As a platform intended to promote international cooperation, peace and human rights, the United Nations bears significant responsibility. However, to those who closely follow the organization, it is clear that the U.N. has a consistent bias against Israel that undermines its credibility and ability to foster global harmony.
This bias was thrust into the spotlight once again on Sept. 20 when Israel’s Ambassador to the U.N. Gilad Erdan peacefully protested a speech by Iran’s President Ebrahim Raisi. During the speech, Erdan held up a picture of Mahsa Amini, an innocent Iranian woman murdered by Iran’s “morality police” for allegedly wearing a hijab improperly. Amini’s death set off a wave of protests against Raisi’s theocratic regime.
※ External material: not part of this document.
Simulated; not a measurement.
{"formula": "PbFeNpO6", "space_group": "P-31c", "property": "refractive index and optical absorption", "method": {"name": "r²SCAN+U by independent particles, moved to HSE06's gap, without excitons, local fields, phonons or spin–orbit coupling", "program": "dft", "known_error": "We have no test on magnets, and in our tests on 54 other crystals with direct gaps over 1.2 eV, it missed the refractive index measured below the gap by 3% on average."}, "notes": ["Spin–orbit coupling, which is left out, narrows the band gap by an estimated 0.14 eV, and may move the onsets by as much.", "HSE06 can hold up moments and open a false gap in a compound that is really a metal, as many with one d electron or a mixed valence are.", "The onsets share the error of HSE06's gap. In our tests on 44 magnetic insulators of 3d metals, HSE06 missed the measured gap, mostly an edge of absorption, by 0.7 eV on average, and was usually too wide.", "The remaining notes are on the crystal's structure and ground state.", "In our tests on oxides, the gap in r²SCAN with a U missed measured ones by 0.5 eV on average, and was about as often too wide as too narrow.", "With spin–orbit coupling a gap in r²SCAN+U is usually too narrow, so it needn't be nearer the real one than the gap without.", "r²SCAN+U can choose the wrong magnetic order, or give one to a crystal that really has none."], "caution": "Some of these results are doubtful; see the notes after them.", "values": {"refractive_index_at_long_wavelengths": 2.36, "electronic_permittivity": 5.55, "refractive_index_at_589_nm": 2.68, "refractive_index_at_589_nm_by_polarisation": {"across c": 2.76, "along c": 2.53}, "birefringence_at_long_wavelengths": 0.121, "birefringence_at_589_nm": 0.24, "abbe_number": null, "onset_of_direct_absorption_at_1_per_μm_eV": 2.08, "onset_above_band_gap_eV": 0.08, "onset_of_direct_absorption_at_10_per_μm_eV": 2.96, "direct_absorption_at_589_nm_per_μm": 2.4, "efficiency_of_an_ideal_solar_cell_0.5_μm_thick_by_direct_absorption_percent": 19.0}, "structure": {"cell": {"a": 5.391, "c": 10.597}, "sites": [["Pb", "2b", 0, 0, 0], ["Fe", "2c", "1/3", "2/3", 0.25], ["Np", "2d", "2/3", "1/3", 0.25], ["O", "12i", 0.0017, 0.3733, 0.6468]], "relaxed_in": "r²SCAN+U (U = 2.5 eV on Fe)", "starting_structure": "a calculated one from the Alexandria database"}, "ground_state": {"method": "r²SCAN+U", "program": "dft", "energy_above_hull_meV_per_atom": 95, "magnetic_order": "antiferromagnetic"}, "notes_on_the_results": {"notes": ["Every transition is moved up by 1.41 eV, which makes the least direct gap 2.05 eV, as in HSE06. The band gap in HSE06 is 2.00 eV, and without phonons nothing is absorbed between the two.", "The transition across r²SCAN+U's least direct gap is weak: its Kane energy 2|p|²/m is 0.01 eV, as a mean over polarisations (0.02 across c and 0.00 along c). That is summed over the 4 transitions within about 0.03 eV of the lowest. No transition at that point up to 3.0 eV higher has a mean Kane energy of 1 eV.", "Some polarisation reaches 1 per μm at 2.07 eV, and at 2.17 eV all of them do, a spread of 0.10 eV. By axis, it is first reached at 2.07 eV across c and 2.17 eV along c.", "Up to 9 eV, the mean ε₂, smoothed by 0.1 eV, has 5 peaks, of which the lowest in energy and the most prominent are 0.66 at 2.2 eV, 3.9 at 3.3 eV, 4.9 at 4.8 eV and 6.2 at 7.5 eV.", "Light of 589 nm lies above the direct gap, so the index there is the real part of a complex one, which we haven't tested and which can change fast with the wavelength. The mean index rises by 0.0992 from 656 to 486 nm, for an Abbe number of 16.9, which doesn't count, since the crystal absorbs at or near those wavelengths.", "Sunlight (AM1.5G) offers 14.5 mA/cm² above the band gap of 2.00 eV, of which a film 500 nm thick on a mirror, with no reflection at its front, absorbs 12.1. With only the radiative loss of a perfect absorber with that gap, a film's efficiency would be 19.0%. That is as uncertain as the absorption near the edge.", "The shift exceeds the gap that it corrects, so the strength of the absorption near the edge is uncertain. Where that absorption is strong, the index is uncertain too, even at long wavelengths. In a magnet one shift for all transitions is crude, and those within an ion's own shell, which colour many such crystals, are missing. If p, d or f levels of Pb and Np form a band edge, spin–orbit coupling mixes them, which can brighten a weak or forbidden transition, though not one that parity forbids, and can shrink the spread between polarisations. r²SCAN+U misplaces the f levels of Np, so the transitions from or to them are unreliable.", "The order of its spins splits polarisations that the given structure makes alike, so the spread of the onsets is unsure, and the birefringence may owe something to that order.", "The remaining notes are on the crystal's structure and ground state.", "The ground state's band edges weren't searched for again with spin–orbit coupling, so its gap with that may be too wide."]}, "run_times": {"this_property": ["HSE06 single point with band energies (36 atoms, 16 k-points, bands at 6 k-points, spin-polarised): 14 min on 32 vCPUs (Intel Xeon).", "r²SCAN+U single point with independent-particle optics, 2 runs (36 atoms, 96 k-points, spin-polarised): 66 s (1 k-point for the optics, 115 empty bands) and 74 min (180 empty bands, k·p interpolation between the k-points) on 16 vCPUs (AMD EPYC).", "Together these used 27 vCPU-hours."]}}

After Erdan’s protest, he attempted to leave the hall. The U.N. Police promptly put their hands on him and physically escorted him out. The U.N. should be ashamed of itself.
This appalling event is a teachable moment, an opportunity to revisit the U.N.’s record of open hostility towards Israel.
First, there is the U.N.’s disproportionate focus on Israel’s actions compared to those of other nations. The U.N.’s obsession with passing resolutions condemning Israel, often by an overwhelming majority, while turning a blind eye to other nations with far more egregious records, is deeply troubling. While criticism of Israel is certainly valid when warranted, the disproportionate attention it receives suggests a political agenda at work.
The United Nations Human Rights Council (UNHRC) is a notorious example of such bias. Since its inception, the UNHRC has adopted more resolutions condemning Israel than any other country in the world. At the same time, critics have pointed out that the UNHRC has failed to adequately address severe human rights violations in countries such as China, Russia, Iran and North Korea. This inconsistency raises questions about the U.N.’s commitment to impartiality and its ability to address global human rights abuses effectively.
Another issue is the U.N.’s tendency to label Israeli self-defense as aggression. Israel, like any sovereign nation, has the right to defend itself from threats and attacks. The U.N.’s failure to acknowledge the complex security challenges facing Israel, including constant terrorist threats from groups like Hamas and Hezbollah, is a glaring omission that undermines the organization’s credibility.
It’s important to note that criticism of the U.N.’s treatment of Israel is not an attempt to shield Israel from accountability. Israel, like any other nation, should be held responsible for its actions when and if they violate international law or human rights standards. However, the U.N.’s approach must be consistent and fair, applying the same standards to all member states.
The U.N.’s appalling treatment of Ambassador Erdan will go down in the history books as the latest chapter in the organization’s long history of obvious bias against the world’s only Jewish state.